Work to complete.
Using the message on data feed problems, answer these questions in short form.
(a) Which LDM version was tornado upgraded to?
(b) What value was LDMHOME given in the .cshrc file?
(c) How large a queue and how many log files were set in ldmadmin?

Extract.
· · · · · · ·

[Date Prev][Date Next][Thread Prev][Thread Next][Date Index][Thread Index]

20030612: data feed problems (cont.)



>From: Unidata Support <address@hidden>
>Organization: UCAR/Unidata
>Keywords: 200306111400.h5BE0HLd016841 IDD

Hi Adam (wiht CC to Chance),

I logged onto tornado this morning and upgraded it to use the
latest LDM available, LDM-6.0.13.  I also tuned its ~ldm/etc/ldmd.*
files to split feed requests and add some documentation.  Here is
a blow-by-blow of what I did:

<login as 'ldm'>
cd ~ldm

ftp ftp.unidata.ucar.edu
  <user> anonymous
  <pass> address@hidden
  cd pub/ldm
  binary
  get ldm-6.0.13.tar.Z
  quit

- Check to see if LDMHOME was set; it wasn't AND even though the default
  SHELL for 'ldm' is set to be csh, there is no .cshrc file.  I created
  .cshrc and populated it with:

umask 002

setenv LDMHOME /home/ldm

- Then I made those settings active:

source .cshrc

- Then on with the build:

cd ldm-6.0.13

./configure
make
make install

su
make install_setuids
exit

- Then, I adjusted the settings in the LDM-6.0.13 version of ldmadmin to
  match what you already have setup:

1 GB queue
10 log files

- There was no need to set $hostname in ldmadmin since 'uname -n' returns
  your fully qualified hostname.

· · · · · · ·

Provided records.
Estimates, from a fitted model

For each compound: ML-estimated band gap [eV]; ML-estimated bulk modulus [gigapascals]; ML-estimated formation enthalpy [eV atom⁻¹]; ML-estimated Debye temperature [K]; ML-estimated volume per atom [Å³]
Sr$_2$Ca$_2$P$_2$O: 1.80 61 -1.87 362 23.5
Bi$_3$BTeS$_9$: 1.24 30.0 -0.30 184 24.3
Zn0.12Be2.88Sb2: 0.72 66 -0.04 329 17.75
Na$_2$Cd$_3$Sn$_2$S$_8$: 2.50 30.2 -0.80 205 25.2
H4C10N4O4: 3.24 11.9 -0.15 300 10.86
LaNb0.8Ir0.2O4 (space group C2/c): 2.10 133 -3.16 381 13.57
K2BaSe2: 3.20 23.2 -1.74 188 36.5
Tm$_{0.5}$Y$_{0.5}$H$_3$ (space group Fm-3m, #225): 2.43 80 -0.64 451 9.47
MnFeO$_3$: 1.51 176 -1.87 532 10.22
K$_{0.02}$Tl$_{0.98}$BiP$_2$O$_6$: 3.39 40.2 -1.98 265 15.65
LuSeI: 3.04 24.3 -1.82 152 33.0
Li$_{0.5}$GePb$_{1.5}$Sr$_{0.25}$S$_4$: 2.07 35.3 -0.72 210 24.1
Cs$_9$In$_{13}$S$_{24}$: 3.20 21.5 -1.10 168 30.7
Li0.99Mo0.01O2: 1.82 41.0 -1.04 542 9.18
GaTe$_{0.56}$S$_{0.44}$: 1.82 37.3 -0.71 207 25.5
RbGdCdS3: 3.42 33.5 -1.66 212 26.8
Pb0.05Sr0.95MgB2O5: 5.74 90 -2.99 479 11.11
Ba3P3O10F: 7.24 64 -3.18 358 15.80
Cd$_{0.18}$Mg$_{0.82}$CO$_3$: 5.97 109 -2.16 579 9.88
Ba$_2$CoSO$_6$: 3.27 76 -2.42 346 14.28
In$_8$S$_{5.42}$Te$_{9.58}$: 1.22 29.6 -0.42 178 29.6
DyGe3HSe4: 1.55 33.3 -0.68 211 22.8
EuHgSn$_{0.8}$Ge$_{0.2}$S$_4$: 2.14 39.7 -1.03 200 25.0
VCu$_2$Se$_5$H: 1.03 27.7 -0.38 201 20.9
MnC2(SP)2: 2.75 23.6 0.01 253 19.35
PdWO$_4$ (space group P2/c, #13): 1.74 132 -1.67 331 11.84
Cs$_2$Sn(SiS$_3$)$_2$: 2.94 16.6 -1.09 175 28.8
Rb$_2$Ba(CO$_3$)$_2$: 5.86 35.0 -2.21 232 16.54
InCdO$_2$: 1.93 124 -1.46 301 13.84
FeSi$_4$As$_4$: 0.91 90 -0.21 443 17.96
Cs$_4$EuBr$_3$Cl$_3$: 3.31 15.2 -2.26 129 41.2
BiLiSSe: 0.48 43.0 -0.76 218 22.8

ML estimates for materials that may not exist (not simulated directly):

| Crystal | Space group | Functional | SOC-induced valence-band spin splitting [meV] |
|---|---|---|---|
| Pa2BaRb2O7 | I4/mmm, tetragonal | ML-r2SCAN + SOC | 0.0 |
| AlZnLiF6 | P-31c, trigonal | ML-r2SCAN + SOC | 0.0 |
| YLiO2 | P4/nmm, tetragonal | ML-r2SCAN + SOC | 0.0 |
| Pu2ScRb3S6 | C2/m, monoclinic | ML-r2SCAN + SOC | 0.0 |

trigonal La8Al24Bi3Au9 (P-3m1) was studied in ML-DFT (r2SCAN), where its shear modulus equals 47 GPa. orthorhombic Sr12Ca12Y4ErMg3 (Pbam) was studied in ML-DFT (r2SCAN), where its plasma frequency equals 1.6 eV. Within ML-DFT (r2SCAN), trigonal In4GeS7 (P-3m1) is found to have an electronic permittivity of 8. trigonal Mg2Al2S2Se3 (P-3m1) (at T = 300 K) was studied in ML-r2SCAN+rVV10, where its isotopically pure lattice thermal conductivity equals 9 W/(m K). Within an ML model of a dielectric-dependent hybrid + spin-orbit coupling, the La0.5Y0.5GaO3/SrHfO3 heterojunction, (001) orientation, at the in-plane lattice constant of LaScO3 (remark: this method failed a lab check) is found to have an electron barrier from the first layer into the second of 0.5 eV. Within ML-DFT (r2SCAN), La2H3C3BrO5 (Cmc21) is found to have a static dielectric constant of 10. Within ML-r2SCAN with HSE06's shift, (SiO2)0.734(P2O5)0.222(Al2O3)0.044 glass (remark: a learned potential made the glass; this method failed a lab check) is found to have an estimated Tauc gap of 7.7 eV. the Nb2PtSe7 bilayer was studied in ML-r2SCAN+rVV10 (remark: this method failed a lab check), where its work of separation equals 0.34 J/m². Ba5InBi4 (Cmcm) was studied in ML-r2SCAN+rVV10, where its estimated band gap equals 0.0 eV. Within ML-HSE06 + spin-orbit coupling, the Hg0.5Mg0.5Te/Hg0.5625Cd0.4375Te heterojunction, (001) orientation, at the in-plane lattice constant of CdTe (remark: this method failed a lab check) is found to have a hole barrier from the first layer into the second of -0.3 eV. Within ML-DFT (r2SCAN), a neutral Cu vacancy in Ba8Ir2Cu3 (C2/m) (Cu-rich) is found to have a formation energy of 0.0 eV. Within ML-r2SCAN+rVV10, the RuAl(110)/1L-PdS2 junction is found to have a unrelaxed work of separation of 2.8 J/m².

Values estimated by a neural network for possibly hypothetical materials (not first-principles results).

ML-r2SCAN+rVV10 predicts that AgGaTeO in Cc has a mean lattice thermal conductivity with one isotope of each element at 300 K by the Boltzmann equation in r2SCAN of 1.00 W/(m K).
ML-r2SCAN+rVV10 predicts that potassium mercury tin sulfide (K2Hg3Sn2S8) in P1 (T = 300 K) has an isotopically pure lattice thermal conductivity of 0.51 W/(m K).
ML-r2SCAN predicts that Ba2CaAlO4F in Fmmm (T = 300 K) has an isotopically pure lattice thermal conductivity of 2.26 W/(m K).
ML-r2SCAN+rVV10 gives SnNbO3F in P21/c (T = 300 K) an isotopically pure lattice thermal conductivity of 2.15 W/(m K).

Properties predicted by machine learning for known or invented materials:

[ML-DFT (r2SCAN)] HoWB4 (space group Pbam, #55): isotropic average of the lattice thermal conductivity tensor at room temperature without isotopic disorder (phonon Boltzmann equation, r2SCAN meta-GGA) = 40 W/m-K
[ML-r2SCAN+rVV10] Sr6AgN (space group C2/m): plasma frequency = 2.21 eV
[ML-r2SCAN+rVV10] LiW2O2Br6 (2L) (remark: this method failed a lab check): work of separation = 0.243 J/m2
[ML-r2SCAN+rVV10] Mg2CdZnSe4 (102) surface (space group I-42m, #121): ionisation energy = 6.22 eV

Values estimated by a neural network for possibly hypothetical materials

Compound  Symmetry  Case  Theory  Remark  Result
Pb₃PtS₄  No. 84  -  ML-r2SCAN meta-GGA  -  hole mass 0.65 m_e
W2Pd3Pt4  C2/m  -  ML-r2SCAN meta-GGA  -  shear modulus 115 GPa
Ba2SrAs4  Fdd2  Se on As's site  ML-HSE06 hybrid DFT  further charges may be stable  transition level above valence band (0/-1) 0.78 eV
SnP3 on AlGaN2(000-1)  -  -  ML-r²SCAN with HSE06 band edges  this method failed a lab check  electron barrier 1.24 eV
amorphous Al39Mg31Sr30 oxide  -  -  an ML model of a learned potential  -  density 3.46 g/cm³
monolayer ZrNCl on TaC(100)  -  -  ML-r²SCAN+rVV10 with HSE06 band edges  this method failed a lab check  electron barrier 0.03 eV
a-Nb₂O₅–La₂O₃ (83 mol% Nb₂O₅, 17 mol% La₂O₃)  -  -  ML-r²SCAN with HSE06's shift  a learned potential made the glass; this method failed a lab check  predicted Tauc gap 4.26 eV
Mg3Al6CdIn2S16  R-3m  -  ML-r2SCAN meta-GGA  -  hole mass 2.28 m_e
BaSi₃ in contact with a-ZrO₂, with 7 O/nm² at the interface  -  -  ML-r2SCAN meta-GGA  a learned potential made the glass  unrelaxed work of separation 2.81 J/m²
Y₂RhAuBr₁₂  No. 2  -  ML-r²SCAN+rVV10  -  electron effective mass 3.1 m_e
monolayer Sb2Te3 on CoSi2(110)  -  -  ML-r²SCAN+rVV10 with HSE06 band edges  this method failed a lab check  electron barrier -0.12 eV
magnesium molybdate  No. 13  H in an interstitial position  ML-DD-RSH-CAM  further charges may be stable  transition level above valence band (+1/0) 3.71 eV
Ba₆HfTi₂Ga₄Si₈Rh₁₂  No. 123  -  ML-r2SCAN meta-GGA  -  plasma frequency 2.48 eV
Rh(Se) alloy at 800 K  -  -  ML-r2SCAN meta-GGA  -  free energy of segregation to grain boundaries -1.08 eV
AgSb(PO4)2  C2/m  -  ML-r2SCAN meta-GGA  -  hole mass 6.8 m_e
tetragonal Nb₄O₅(100) deposited on cubic Si(110), coincidence cell 3  -  -  ML-r²SCAN+rVV10  this method failed a lab check  work of separation 3.07 J/m²
K₄Zn₂GeSi  No. 38  pair of Si_Ge and Ge_Si antisite defects, charge: 0  ML-r2SCAN meta-GGA  -  energy to exchange two nearby atoms 0.03 eV
Li6CdF8  Fm-3m  Cd on Li's site  ML-r²SCAN with HSE06 band edges  further charges may be stable  transition level above valence band (0/-1) 6.52 eV
HoMg₄AgSe₅S  No. 215  -  an ML model of an optimally tuned hybrid with spin-orbit coupling  4f levels left out  predicted band gap 3.73 eV
face-centered cubic Au(111) on tetragonal LaCuOSe(100)  -  -  ML-r²SCAN+rVV10 with HSE06 band edges  this method failed a lab check  electron barrier 2.00 eV
ScZrRh  No. 129  -  ML-r2SCAN meta-GGA  -  plasma frequency 3.87 eV
(111) Ba₂Y₂S₅ surface  No. 139  from the bulk band edges  ML-r2SCAN meta-GGA  -  ionization potential 4.79 eV
Al₄BaS₇  No. 31  -  ML-HSE06 hybrid DFT  -  predicted band gap 4.27 eV
YSb₃Te₆  No. 25  -  ML-r²SCAN and r²SCAN+rVV10  -  static dielectric constant 66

· · · · · · ·

Solution to the problem.
(a) It was upgraded to LDM-6.0.13.
(b) LDMHOME was set to /home/ldm.
(c) The settings were a 1 GB queue and 10 log files.